#### Exercise description
According to the review of The Revisionist, which country does David fly to in order to stay with his distant cousin Maria?

Nik Crawford and Cristine McMurdo-Wallis in The RevisionistsEXPAND
Nik Crawford and Cristine McMurdo-Wallis in The Revisionists
Photo by Amitava Sarkar

The Revisionist Crawls Along To Its Climax

Family means different things to different people. For some, it’s a commodity to be used when needed. For others, it’s the most precious thing imaginable, the centering point of life. So what happens when two people who have different feelings about the value of family come together?

This is the question posed in actor-writer Jesse Eisenberg’s play, The Revisionist, a two-hour, intermissionless show that unfolds like an overly long, often funny, splendidly performed, but ultimately meandering set-up for a big reveal that’s meant to upend what family means. The kind of show that elicits an OK sure, rather than a wow.

David (Nik Crawford affecting superb Millennial slouching) is a 20-something pompous, self-absorbed, ill-mannered writer struggling to revise his new novel. His first book did OK (even if The NY Times didn’t like it) but his editor thinks this latest one needs a total rethink. Unable to get work done at home (too many distractions), David flies all the way to Poland to stay with his elderly distant cousin Maria (a show-stopping Cristine McMurdo-Wallis).

Maria, whose family was killed in the Holocaust, is thrilled to have David come stay. She may never have met him before, but his photo is all over her small but cozy, tchotchke-filled somewhat musty flat (rendered in gorgeous detail by Scenic Designer, Kimberly V. Powers and Properties Designer, Jodi Bobrovsky). Not just David’s photo, mind you, but pictures of all her North American relatives. Dozens upon dozens of them, people only known to her by name and story, but cherished members of her family nonetheless. After all, widowed, and with no family to speak of thanks to the camps, what other clan does Maria have to belong to?

#### Data section
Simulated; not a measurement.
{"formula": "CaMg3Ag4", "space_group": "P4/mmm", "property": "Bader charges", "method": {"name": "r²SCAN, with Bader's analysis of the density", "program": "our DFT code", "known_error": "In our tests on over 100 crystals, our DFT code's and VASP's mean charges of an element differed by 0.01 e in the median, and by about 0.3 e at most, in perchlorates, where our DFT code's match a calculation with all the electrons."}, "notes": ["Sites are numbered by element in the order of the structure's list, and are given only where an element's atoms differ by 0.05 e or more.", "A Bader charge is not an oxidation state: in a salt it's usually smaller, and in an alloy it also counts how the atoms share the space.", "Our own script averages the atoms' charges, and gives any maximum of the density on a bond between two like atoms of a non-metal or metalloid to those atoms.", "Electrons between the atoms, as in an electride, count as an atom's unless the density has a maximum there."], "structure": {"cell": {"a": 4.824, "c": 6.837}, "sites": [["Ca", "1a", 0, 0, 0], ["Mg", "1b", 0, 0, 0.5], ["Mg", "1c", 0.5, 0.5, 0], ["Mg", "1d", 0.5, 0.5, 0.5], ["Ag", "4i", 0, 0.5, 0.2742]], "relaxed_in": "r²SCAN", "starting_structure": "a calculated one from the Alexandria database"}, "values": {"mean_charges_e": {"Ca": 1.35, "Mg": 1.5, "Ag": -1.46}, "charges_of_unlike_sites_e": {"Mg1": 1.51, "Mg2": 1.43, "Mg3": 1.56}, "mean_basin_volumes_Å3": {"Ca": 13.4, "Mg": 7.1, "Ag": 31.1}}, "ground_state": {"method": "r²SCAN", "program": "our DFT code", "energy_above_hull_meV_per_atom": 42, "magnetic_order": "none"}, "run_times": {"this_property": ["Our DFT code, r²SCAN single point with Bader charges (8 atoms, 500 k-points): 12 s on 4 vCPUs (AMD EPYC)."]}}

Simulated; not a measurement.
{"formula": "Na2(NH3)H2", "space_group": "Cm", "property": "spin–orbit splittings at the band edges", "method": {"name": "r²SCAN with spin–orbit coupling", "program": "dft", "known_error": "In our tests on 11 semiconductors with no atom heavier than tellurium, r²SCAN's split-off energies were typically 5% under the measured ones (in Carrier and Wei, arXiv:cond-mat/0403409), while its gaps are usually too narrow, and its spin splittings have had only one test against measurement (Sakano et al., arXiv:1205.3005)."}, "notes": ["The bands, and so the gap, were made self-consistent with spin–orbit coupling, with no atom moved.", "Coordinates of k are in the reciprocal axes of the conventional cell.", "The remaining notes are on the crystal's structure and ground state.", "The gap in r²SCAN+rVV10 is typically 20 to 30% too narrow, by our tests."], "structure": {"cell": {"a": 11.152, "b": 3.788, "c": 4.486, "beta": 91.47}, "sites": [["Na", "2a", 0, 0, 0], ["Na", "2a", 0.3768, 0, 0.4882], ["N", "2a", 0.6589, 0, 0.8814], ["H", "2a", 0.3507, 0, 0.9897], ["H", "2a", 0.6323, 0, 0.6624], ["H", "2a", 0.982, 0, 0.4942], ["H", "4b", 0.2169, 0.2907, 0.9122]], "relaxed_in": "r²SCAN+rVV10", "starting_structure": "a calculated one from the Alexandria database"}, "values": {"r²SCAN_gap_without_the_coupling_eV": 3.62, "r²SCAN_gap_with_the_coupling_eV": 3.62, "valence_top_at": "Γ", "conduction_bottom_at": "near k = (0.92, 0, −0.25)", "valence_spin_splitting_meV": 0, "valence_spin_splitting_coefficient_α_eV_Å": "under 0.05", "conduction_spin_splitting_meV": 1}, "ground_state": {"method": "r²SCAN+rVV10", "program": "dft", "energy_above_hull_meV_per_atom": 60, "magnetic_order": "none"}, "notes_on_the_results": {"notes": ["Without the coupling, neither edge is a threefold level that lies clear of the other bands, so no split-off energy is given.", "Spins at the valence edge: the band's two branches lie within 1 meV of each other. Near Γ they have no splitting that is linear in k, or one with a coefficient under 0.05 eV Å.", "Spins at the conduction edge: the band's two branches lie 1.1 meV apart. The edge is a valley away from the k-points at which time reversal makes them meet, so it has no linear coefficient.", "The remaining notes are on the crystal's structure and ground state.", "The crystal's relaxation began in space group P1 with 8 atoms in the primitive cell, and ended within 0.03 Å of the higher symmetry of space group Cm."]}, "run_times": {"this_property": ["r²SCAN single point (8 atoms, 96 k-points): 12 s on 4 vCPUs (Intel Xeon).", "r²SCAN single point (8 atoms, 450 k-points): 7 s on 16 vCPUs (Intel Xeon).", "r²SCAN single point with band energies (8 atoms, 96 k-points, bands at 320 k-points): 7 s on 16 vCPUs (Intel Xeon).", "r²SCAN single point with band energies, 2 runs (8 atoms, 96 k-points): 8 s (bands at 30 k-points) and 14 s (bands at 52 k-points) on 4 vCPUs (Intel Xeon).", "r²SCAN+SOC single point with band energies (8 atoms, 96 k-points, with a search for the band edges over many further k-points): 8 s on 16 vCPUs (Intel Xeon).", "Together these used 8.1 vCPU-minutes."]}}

--

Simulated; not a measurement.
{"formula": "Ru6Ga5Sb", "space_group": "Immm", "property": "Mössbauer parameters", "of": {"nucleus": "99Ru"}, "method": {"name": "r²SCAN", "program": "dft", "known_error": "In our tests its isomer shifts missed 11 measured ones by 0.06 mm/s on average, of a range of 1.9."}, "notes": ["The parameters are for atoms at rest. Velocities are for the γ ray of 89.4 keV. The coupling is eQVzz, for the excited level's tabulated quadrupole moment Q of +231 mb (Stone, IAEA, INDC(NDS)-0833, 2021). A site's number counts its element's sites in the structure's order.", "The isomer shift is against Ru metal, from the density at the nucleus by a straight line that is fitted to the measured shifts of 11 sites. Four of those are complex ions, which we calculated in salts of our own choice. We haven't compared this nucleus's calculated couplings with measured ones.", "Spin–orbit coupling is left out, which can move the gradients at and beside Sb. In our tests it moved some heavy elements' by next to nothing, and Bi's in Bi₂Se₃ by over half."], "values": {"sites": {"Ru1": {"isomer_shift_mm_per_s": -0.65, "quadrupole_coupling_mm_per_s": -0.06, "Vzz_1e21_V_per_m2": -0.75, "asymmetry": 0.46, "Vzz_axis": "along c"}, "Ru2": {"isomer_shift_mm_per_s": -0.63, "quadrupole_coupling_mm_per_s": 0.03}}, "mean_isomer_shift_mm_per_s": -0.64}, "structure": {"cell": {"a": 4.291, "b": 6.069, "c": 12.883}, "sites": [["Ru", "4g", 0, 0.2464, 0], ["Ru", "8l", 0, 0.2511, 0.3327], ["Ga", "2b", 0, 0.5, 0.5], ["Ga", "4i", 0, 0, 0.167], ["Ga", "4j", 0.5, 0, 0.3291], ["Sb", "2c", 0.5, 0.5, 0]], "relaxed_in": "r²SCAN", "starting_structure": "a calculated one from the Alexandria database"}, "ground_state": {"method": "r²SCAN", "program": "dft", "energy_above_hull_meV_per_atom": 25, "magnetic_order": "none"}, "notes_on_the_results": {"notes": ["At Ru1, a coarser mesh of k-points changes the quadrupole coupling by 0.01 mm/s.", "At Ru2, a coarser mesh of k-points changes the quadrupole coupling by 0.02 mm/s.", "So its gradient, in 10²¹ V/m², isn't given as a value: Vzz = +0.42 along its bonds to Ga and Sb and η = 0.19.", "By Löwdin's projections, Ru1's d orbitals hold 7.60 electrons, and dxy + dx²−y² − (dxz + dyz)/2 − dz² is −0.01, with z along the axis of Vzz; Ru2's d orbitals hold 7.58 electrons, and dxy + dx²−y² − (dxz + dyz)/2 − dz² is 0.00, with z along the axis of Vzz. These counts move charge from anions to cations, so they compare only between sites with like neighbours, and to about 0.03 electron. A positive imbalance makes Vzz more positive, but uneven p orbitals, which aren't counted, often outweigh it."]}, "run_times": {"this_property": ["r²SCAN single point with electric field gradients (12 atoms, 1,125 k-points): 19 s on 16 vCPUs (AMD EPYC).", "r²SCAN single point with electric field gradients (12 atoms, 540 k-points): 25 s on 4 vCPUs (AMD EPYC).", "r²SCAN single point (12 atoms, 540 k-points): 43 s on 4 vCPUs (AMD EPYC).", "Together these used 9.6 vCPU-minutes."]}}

#### Output of the exercise
Poland